Joel Rowbottom writes: "After ICANN 'awarded' ISOC with the running of .ORG in the Draft Staff Report, public comments regarding the process are starting to come out of the woodwork. Eric Brunner-Williams has commented on the flawed scoring and ICANN allegedly using the process to financially shore up ISOC and Afilias; the dotORG Foundation have posted some comments and questions (quote: 'we are perplexed by the Academic CIO Team's rating of our bid's technology as marginal'); Carl Malamud has posted the IMS/ISC response; and Organic have posted a rather damning indictment of the process as well (disclaimer: I work for Organic Names). For the $27,000 it cost each bidder to 'participate' (and that's just the entry fee), we'd have expected a little more professionalism than just getting some 'free' t-shirts! Comment to ICANN today org-eval@icann.org and make a difference."

3 of 98 comments (clear)

  1. Will This ever end by ResQuad · · Score: 2, Insightful

    They keep complaining and whining about ICANN, why doesnt someone actually get their butt in gear and do something?

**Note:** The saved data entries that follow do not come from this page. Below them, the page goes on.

First-principles data

Crystal & Symmetry & Functional & Result \\
\hline
AgRuCoScSr & Pm, no. 6 & DFT (r2SCAN) & density 6.22 g/cm³; energy above competing phases 58 meV/atom; cohesive energy 4.22 eV/atom; states at Fermi level 0.70 per eV per atom \\
ZrAu₂PtO₅ & Pnma, no. 62 & r2SCAN+rVV10 & formation energy -1.45 eV/atom \\
Sr2Ge3O8 & C2/m & DFT (r2SCAN) & formation energy -2.31 eV/atom \\
(102)-oriented Mn₂Cr₃ surface & I4/mmm, no. 139 & r2SCAN+rVV10 & surface energy 2.24 J/m2 \\
AlGaNi₂S₅ & C2/m, no. 12 & r2SCAN+rVV10 & volume 16.5 Å³/atom \\
Li3AlF6 & Pna21 & G₀W₀@r2SCAN & calculated least direct gap by G0W0 with spin-orbit coupling 14.06 eV; calculated excess of the least direct gap over the band gap by G0W0 with spin-orbit coupling 0.00 eV \\
MgGeB₂O₆ & R3̄, no. 148 & AFQMC on cohesion (with the RPA's size correction) & cohesive energy by AFQMC 5.96 eV per atom; share of the cohesive energy that comes from correlation 31 % \\
Pd₂CuRb₂S₄ & Pm, no. 6 & r2SCAN+rVV10 & lead of parallel spins over the best other order -10 meV per magnetic atom \\
Mn3As & Pm-3n & DFT (r2SCAN) & largest atomic moment 3.41 μB; magnetisation 0.69 T; size of the spin polarisation at Fermi level 15 %; lead of parallel spins over the best other order -113 meV per magnetic atom \\
(102)-oriented CoYC surface & P4₂/mmc, no. 131 & DFT (r2SCAN) & work function 3.69 eV \\
ThCeO₄ & R3̄m, no. 166 & hybrid DFT (HSE06) & calculated band gap 3.53 eV \\
CuLa₂SrO₅ & P4/mmm, no. 123 & DFT (r2SCAN) & volume 14.9 Å³/atom \\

    1. Re:Will This ever end by Anonymous Coward · · Score: 3, Insightful

      "why doesnt someone actually get their butt in gear and do something?"

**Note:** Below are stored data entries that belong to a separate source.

Calculated properties

[r2SCAN+rVV10] trigonal W2VSe4Te2 (space group P3m1, trigonal): net moment = 0.1 μB per atom
[MACE-MPA-0 (machine-learned potential)] triclinic ordered RbSbTe0.5Se1.5 (space group P1, triclinic): volume = 40 Å³ per atom
[r²SCAN] tetragonal Al5Ni2Nb (space group I4/mmm, tetragonal): elastic constant C33 = 245.8 GPa, elastic constant C44 = 114.0 GPa, Poisson's ratio (Hill average) = 0.232, longitudinal speed of sound in a polycrystal = 7.321 km/s, transverse speed of sound in a polycrystal = 4.327 km/s, elastic Debye temperature = 595.1 K
[GGA-PBEsol] Ag3GeS4 (space group Pmn21), -2% uniaxial strain along [001]: density of states within about 0.4 eV of the Fermi level = 0.575 states/eV per atom, energy relative to the unstrained cell = 1.897 meV/atom, uniaxial stress, positive in tension = -1.321 GPa
[r²SCAN] cubic AlFe7 (space group Fm-3m, cubic), cell parameters taken from Ni7Al: density of states within about 0.2 eV of the Fermi level = 0.639 states/eV per atom, spin polarisation near the Fermi level = -49.31 %, elastic constant C11 = 189.1 GPa, elastic constant C12 = 304.8 GPa, elastic constant C44 = 100.5 GPa, largest spin moment on one atom = 2.691 μB
[r²SCAN] Cu2NiSnO4 (space group P2/m), spins parallel: net moment = 0.2 μB per atom
[PET-OMat-S (machine-learned potential)] trigonal Cd2V3HfC2 (space group P3m1, trigonal): volume = 15 Å³ per atom
[GAM] monoclinic PdRhCoY4 (space group P2/m, monoclinic): density of states within about 0.4 eV of the Fermi level = 0.752 states/eV per atom
[r2SCANh] tetragonal HfCu2MgTe4 (space group I-42m, tetragonal): calculated smallest direct gap = 1.762 eV
[r²SCAN] tetragonal Pd4VW (space group P4/mmm, tetragonal): density = 12.44 g/cm³, mean distance to the nearest neighbour = 2.698 Å, lattice constant a = 2.744 Å, lattice constant c = 11.71 Å, mean distance from the V site to its 12 nearest neighbours = 2.682 Å
[HLE17] orthorhombic sulphur (S) (space group Pnnm, orthorhombic), +3% (001) biaxial strain: calculated band gap = 2.8 eV [measured: unstrained S (orthorhombic, Fddd): band gap = 2.6 eV]
[SevenNet-l3i5 (machine-learned potential)] Au2AgIn (space group I4/mmm): volume = 19 Å³ per atom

      You mean somebody else, right?

      Why don't YOU get YOUR OWN ASS IN GEAR and do something?

      Maybe whining on /. will fix it, right?

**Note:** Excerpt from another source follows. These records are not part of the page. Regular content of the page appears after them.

When MoTaV2O8 (Cmmm) (under uniaxial strain of -2.25% in the [100] direction, other dimensions fixed) is calculated with GGA-PBE, the calculated VBM–CBM gap is 0.00 eV.
When a two-dimensional structure of BiAgPCl is calculated with LDA, the calculated VBM–CBM gap is 0.00 eV.
We ran GW (G₀W₀@PBE) on wurtzite aluminum nitride (applied [0001]–[1-100] shear of +0.75%) and found that its calculated VBM–CBM gap is 5.78 eV. As measured, unstrained AlN (wurtzite, P63mc) has a band gap of 6.2 eV (298 K).
When MgPbS2 (P-6m2) is calculated with HSE, the calculated VBM–CBM gap is 0.00 eV.
We ran GLLB-SC on Ge3Si3N8 (R3) ((0001)-plane biaxial strain: +2.25%, cell clamped out of plane) and found that its calculated VBM–CBM gap is 3.68 eV.
We ran GGA-PBE on Li8GeO6 (R-3) ((0001)-plane biaxial strain: +1.6%, cell clamped out of plane) and found that its calculated VBM–CBM gap is 4.05 eV.
When CrVNd2O6 (P4/mmm) is calculated with GGA-PBE, the calculated VBM–CBM gap is 0.00 eV.
When Ti2TaBa3O9 (Cmmm) (+0.5% [001] uniaxial strain) is calculated with GGA-PBEsol, the calculated VBM–CBM gap is 0.00 eV.
When Cd3ZnS4 (P-43m) is calculated with HSE06@PBE, the calculated VBM–CBM gap is 2.32 eV.
When Ca2CdGe (Fmmm) is calculated with MS2, the calculated VBM–CBM gap is 0.00 eV.
When AlBiS3 (R3c) (at 0.5 GPa) is calculated with PBE0, the calculated VBM–CBM gap is 2.65 eV.
We ran rSCAN on Li4SrCTe (R3m) and found that its calculated VBM–CBM gap is 0.17 eV.
We ran HSEsol on GaIn2ScO6 (P-6m2) (at 4 GPa) and found that its calculated VBM–CBM gap is 3.31 eV.
We ran GGA-PBEsol on MoAl (Cmmm) (on the lattice of TaAl) and found that its calculated VBM–CBM gap is 0.00 eV.
We ran HSEsol on MgS (P63mc) (at 12 GPa) and found that its calculated VBM–CBM gap is 4.89 eV.
We ran HSE06@PBE on Hg2BrI (I4mm) (lattice parameters set to Hg2ClI values) and found that its calculated VBM–CBM gap is 2.46 eV.
When Ca3VSe4 (Pm-3m) is calculated with HSE (remark: doubtful: the step to a band edge, which was taken from another method's bands, may not hold here), the calculated VBM–CBM gap is 2.93 eV.
When KHV2O6 (R3) (lattice parameters set to AgHV2O6 values) is calculated with mBJ, the calculated VBM–CBM gap is 3.14 eV.
We ran PW91 on a two-dimensional structure of PtS2 (platinum disulfide) and found that its calculated VBM–CBM gap is 1.78 eV.
We ran rev-vdW-DF2 on Ge4SSe3 (Cc) and found that its calculated VBM–CBM gap is 0.71 eV. Measurements on GeS0.25Se0.75 (alloy, Pnma) find a band gap of 1.27 eV (nanostructure, diffuse reflectance).
We ran PW91 on BTaC2 (P3m1) and found that its calculated VBM–CBM gap is 0.00 eV.
We ran GGA-PBEsol on cubic diamond (carbon) and found that its calculated VBM–CBM gap is 4.02 eV. In experiments on it, the band gap is 5.48 eV (diamond, 298 K).
When Nb3HfO8 (Immm) ((001) biaxial strain, ε = -2%) is calculated with GGA-PBE, the calculated VBM–CBM gap is 0.00 eV.
We ran LDA on 10H-zinc sulfide ((0001) biaxial strain, ε = +1.6%) and found that its calculated VBM–CBM gap is 2.02 eV. When unstrained ZnS (sphalerite, F-43m) is measured, the band gap is 3.6 eV.
When KBiO2 (R-3m) (at 15 GPa) is calculated with GLLB-SC, the calculated VBM–CBM gap is 2.59 eV.
When Zn5CdO6 (P3m1) (lattice parameters set to MgZn5O6 values) is calculated with GGA-PBEsol, the calculated VBM–CBM gap is 0.26 eV.
When PbSi5C5Sn (P3m1) ((0001)-plane biaxial strain: +1.6%, cell clamped out of plane) is calculated with rev-vdW-DF2, the calculated VBM–CBM gap is 0.00 eV.
When LiReO4 (lithium perrhenate) (Fd-3m) is calculated with PBEsol0, the calculated VBM–CBM gap is 6.28 eV.
When LiNaCl2 (R-3m) (at 9 GPa) is calculated with HSE06+SOC, the calculated VBM–CBM gap is 7.97 eV.
We ran HSE06@PBE on CdIn2Te4 (Fmm2) and found that its calculated VBM–CBM gap is 1.22 eV. Experimentally, CdIn2Te4 (I-4) has a band gap of 1.26 eV.
We ran TPSS on SiSn (F-43m) and found that its calculated VBM–CBM gap is 0.60 eV.
When W6Ag (Fmmm) is calculated with GGA-PBEsol, the calculated VBM–CBM gap is 0.00 eV.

      Write/call/fax your congresscritters, tell your friends, start a website, whatever.

      If you really give a shit about icann & .org it's YOUR problem. Quit complaining and help.

      Armchair quaterbacks, backseat drivers, .....damn

  2. Think again by 0x0d0a · · Score: 3, Insightful

    So I'd almost call this post a troll, but it has a point -- that maybe commercial types would do a better job.

    However, you're missing one thing -- the informal group of volunteers and engineers that produced and have kept much of the administrative side of the Internet going for thirty years now *are* the open source/volunteer types that you're bashing so much. As a matter of fact, the commercial types are the untested ones, not the volunteer engineers.